You are resilient.  Life back home was pretty good.  You're gonna be OK.

Wednesday, July 18, 2012

Penultimate


We left London in stages, the final one yet to come.  But for the last 10 days in June it was just me and the youngest.  A gift really.  We had 10 breakfasts and 10 swim practices and 10 nights of homework and 10 walks home and 20 play dates and a weekend.

There were tears when Mommy and the others left.  But then there was the build up to the end of school, the final projects, the last dance.

A couple nights after the others left as I was putting her to bed it started to sink in:  "So Josh and Jessie will never sleep in their beds again will they?"  No they won't.  "They'll never be in this house again?"  I closed the door to the two empty rooms and didn't open them again.

Midway through the final stretch she and I were home from swimming, having dinner and doing homework and I said something to the effect of how nice it was, getting all this done, nobody else around.  But she gave me a look.  She knew.  It was weird to be in a half empty house.

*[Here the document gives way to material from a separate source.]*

According to HSE06-D3(BJ)//r²SCAN+rVV10 with a ωB97M-V cluster correction, the etch step (*O)3SiH + HCl(g) → (*O)2SiHCl + *OH (HCl breaking the Si-O back bond) on (101) surface of α-cristobalite SiO2 with a single-silanol density of 4.9 nm⁻² (1.63 nm² slab model) (remark: not checked against measurements) has an initial-state adsorption energy Ead (negative for binding) of -0.48 eV and a product energy relative to the separated reactants of 0.65 eV.

At the HSE06-D3(BJ)//r²SCAN+rVV10 level, the reaction C2H4(g) → C2H4* (addition to dangling bonds; one C atom bonds to each site) at the two atoms of one dimer (bare Ge and bare Ge) on otherwise H-terminated Si(001)-(2×1) (lateral cell area of 2.36 nm²) (remark: not checked against measurements) shows a pre-reaction adsorption energy, negative when bound of -0.73 eV and a reaction energy from separated reactants to product of -1.65 eV.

And as the final days ticked down each night she put up a brave face, kissed me goodnight.  But I could hear the tears through her pillow.

One night around eleven I went into her room.  Even two floors away I could hear her sadness.  And I stood by her bed and she looked up with red cheeks and in her eyes she was asking me what had she done wrong?  And I had no answer to the question of why it hurt so much when she did everything right.  She embraced it from the start, did everything we asked and yet, it hurt the most.

And then there were going away parties and the last everything: Last swim practice, last bus ride to Queen's Grove, last dinner with Olivia, Maddy, Darcy, Georgia, Franny, Lior.  And the last trip to Westfields.

And then the last day of school.  And she sat on the steps waiting for her bus and drinking Perfectly Clear, her fave morning beverage.  And she looked up at me and said:  "Daddy, I wish I could just bottle the air."



On the final night she wanted to go to the High Street and get Gelato Mio.  Her wish was my command.  And then we walked home and watched the tourists stop traffic as they tried to get their pictures on the Abbey Road cross walk.  And then, just like a tourists, she borrowed a pen and wrote on the wall, thanking this place for the best year of her life.